### ACTIVITY
Show the lines below where "PBEsol" occurs.
═════ RECORDS FOR PROCESSING
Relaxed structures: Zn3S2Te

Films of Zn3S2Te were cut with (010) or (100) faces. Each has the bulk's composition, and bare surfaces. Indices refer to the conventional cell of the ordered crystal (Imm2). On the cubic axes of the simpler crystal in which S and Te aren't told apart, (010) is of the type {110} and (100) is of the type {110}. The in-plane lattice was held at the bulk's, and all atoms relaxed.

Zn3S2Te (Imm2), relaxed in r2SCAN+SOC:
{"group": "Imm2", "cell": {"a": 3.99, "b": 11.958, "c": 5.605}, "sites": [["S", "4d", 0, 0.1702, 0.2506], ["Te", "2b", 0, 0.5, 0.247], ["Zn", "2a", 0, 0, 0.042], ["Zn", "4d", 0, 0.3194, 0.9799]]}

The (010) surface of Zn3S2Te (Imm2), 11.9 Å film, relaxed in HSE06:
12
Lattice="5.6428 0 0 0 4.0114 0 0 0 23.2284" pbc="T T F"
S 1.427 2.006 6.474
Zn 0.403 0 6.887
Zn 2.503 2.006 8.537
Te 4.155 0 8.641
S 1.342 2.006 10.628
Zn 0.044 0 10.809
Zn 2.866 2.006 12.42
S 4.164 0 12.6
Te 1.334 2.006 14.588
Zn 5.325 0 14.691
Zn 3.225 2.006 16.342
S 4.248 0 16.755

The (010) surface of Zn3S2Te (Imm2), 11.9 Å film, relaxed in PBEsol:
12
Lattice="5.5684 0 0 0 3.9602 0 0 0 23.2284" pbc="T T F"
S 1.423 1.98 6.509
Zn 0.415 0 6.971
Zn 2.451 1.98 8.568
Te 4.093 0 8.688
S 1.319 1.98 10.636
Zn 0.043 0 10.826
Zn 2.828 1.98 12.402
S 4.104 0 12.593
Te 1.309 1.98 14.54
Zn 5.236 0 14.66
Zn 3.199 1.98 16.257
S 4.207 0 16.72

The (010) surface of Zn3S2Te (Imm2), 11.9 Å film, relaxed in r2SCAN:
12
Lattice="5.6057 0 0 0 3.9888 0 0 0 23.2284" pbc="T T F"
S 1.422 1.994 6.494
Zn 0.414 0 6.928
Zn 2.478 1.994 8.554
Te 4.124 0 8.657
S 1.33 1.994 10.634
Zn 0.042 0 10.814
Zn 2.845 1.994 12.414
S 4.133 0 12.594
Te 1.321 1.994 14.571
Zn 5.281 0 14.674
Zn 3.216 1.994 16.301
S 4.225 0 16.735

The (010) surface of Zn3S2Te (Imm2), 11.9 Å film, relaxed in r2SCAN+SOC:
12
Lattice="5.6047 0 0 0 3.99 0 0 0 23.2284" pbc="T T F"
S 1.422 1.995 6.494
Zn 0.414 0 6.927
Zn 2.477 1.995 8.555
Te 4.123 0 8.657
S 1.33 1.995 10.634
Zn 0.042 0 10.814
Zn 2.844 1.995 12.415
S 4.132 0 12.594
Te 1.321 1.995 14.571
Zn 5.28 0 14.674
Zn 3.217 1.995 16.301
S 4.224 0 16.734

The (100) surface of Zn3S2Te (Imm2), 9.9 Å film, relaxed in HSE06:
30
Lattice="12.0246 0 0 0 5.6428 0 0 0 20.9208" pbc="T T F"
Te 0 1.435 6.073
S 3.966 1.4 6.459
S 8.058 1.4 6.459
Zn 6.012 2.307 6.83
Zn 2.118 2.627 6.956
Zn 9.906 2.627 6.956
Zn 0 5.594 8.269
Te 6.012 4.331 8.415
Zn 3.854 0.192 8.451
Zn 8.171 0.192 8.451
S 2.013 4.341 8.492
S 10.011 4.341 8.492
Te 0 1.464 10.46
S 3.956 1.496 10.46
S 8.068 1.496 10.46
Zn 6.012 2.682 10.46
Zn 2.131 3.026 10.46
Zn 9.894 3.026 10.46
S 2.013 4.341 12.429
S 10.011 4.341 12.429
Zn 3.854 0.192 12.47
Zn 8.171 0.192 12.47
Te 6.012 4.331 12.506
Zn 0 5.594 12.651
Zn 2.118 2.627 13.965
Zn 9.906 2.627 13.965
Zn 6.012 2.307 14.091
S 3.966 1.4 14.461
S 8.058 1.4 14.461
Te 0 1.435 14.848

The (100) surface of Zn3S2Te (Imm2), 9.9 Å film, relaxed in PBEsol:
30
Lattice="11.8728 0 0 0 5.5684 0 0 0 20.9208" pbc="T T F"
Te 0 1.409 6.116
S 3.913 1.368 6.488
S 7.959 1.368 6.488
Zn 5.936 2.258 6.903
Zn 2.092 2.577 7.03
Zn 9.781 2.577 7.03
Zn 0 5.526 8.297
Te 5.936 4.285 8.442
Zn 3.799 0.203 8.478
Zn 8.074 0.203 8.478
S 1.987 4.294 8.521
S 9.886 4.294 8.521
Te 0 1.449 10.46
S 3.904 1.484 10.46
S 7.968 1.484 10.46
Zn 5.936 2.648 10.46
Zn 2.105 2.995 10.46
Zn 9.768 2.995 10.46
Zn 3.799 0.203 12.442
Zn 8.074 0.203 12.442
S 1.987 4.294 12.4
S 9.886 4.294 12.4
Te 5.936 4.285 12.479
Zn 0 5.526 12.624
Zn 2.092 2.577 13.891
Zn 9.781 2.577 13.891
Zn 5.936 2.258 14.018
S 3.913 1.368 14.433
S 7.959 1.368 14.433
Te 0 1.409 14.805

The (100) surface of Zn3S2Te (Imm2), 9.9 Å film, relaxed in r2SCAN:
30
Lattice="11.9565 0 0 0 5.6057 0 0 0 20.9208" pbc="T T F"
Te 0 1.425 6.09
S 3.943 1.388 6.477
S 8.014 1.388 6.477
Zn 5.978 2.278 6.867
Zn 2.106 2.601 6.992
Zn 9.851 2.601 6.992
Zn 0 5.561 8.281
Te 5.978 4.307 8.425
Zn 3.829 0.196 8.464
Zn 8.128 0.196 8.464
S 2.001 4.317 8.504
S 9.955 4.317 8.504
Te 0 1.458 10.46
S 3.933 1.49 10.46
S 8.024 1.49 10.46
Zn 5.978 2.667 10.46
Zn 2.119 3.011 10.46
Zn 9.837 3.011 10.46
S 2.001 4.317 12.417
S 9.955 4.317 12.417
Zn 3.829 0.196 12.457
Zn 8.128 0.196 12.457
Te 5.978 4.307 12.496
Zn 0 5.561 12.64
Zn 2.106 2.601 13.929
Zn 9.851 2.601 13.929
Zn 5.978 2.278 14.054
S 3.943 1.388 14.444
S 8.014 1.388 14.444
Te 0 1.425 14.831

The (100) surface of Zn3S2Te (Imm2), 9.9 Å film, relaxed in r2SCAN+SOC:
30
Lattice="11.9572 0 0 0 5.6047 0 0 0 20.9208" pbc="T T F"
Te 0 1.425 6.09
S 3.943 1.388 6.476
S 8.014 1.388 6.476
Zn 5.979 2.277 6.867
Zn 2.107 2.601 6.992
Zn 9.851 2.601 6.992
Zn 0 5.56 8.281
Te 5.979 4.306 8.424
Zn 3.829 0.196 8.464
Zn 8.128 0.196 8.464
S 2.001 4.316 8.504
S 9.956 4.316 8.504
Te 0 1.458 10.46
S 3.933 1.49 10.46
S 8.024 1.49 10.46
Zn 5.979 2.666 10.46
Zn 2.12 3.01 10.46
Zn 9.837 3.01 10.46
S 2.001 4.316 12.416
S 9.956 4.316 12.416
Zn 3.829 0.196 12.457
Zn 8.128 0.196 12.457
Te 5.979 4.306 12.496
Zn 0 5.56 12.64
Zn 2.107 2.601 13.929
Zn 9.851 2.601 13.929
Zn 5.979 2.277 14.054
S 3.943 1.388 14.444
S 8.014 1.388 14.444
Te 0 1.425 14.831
══════════
### RESPONSE FOR THIS EXERCISE
The (010) surface of Zn3S2Te (Imm2), 11.9 Å film, relaxed in PBEsol:
The (100) surface of Zn3S2Te (Imm2), 9.9 Å film, relaxed in PBEsol:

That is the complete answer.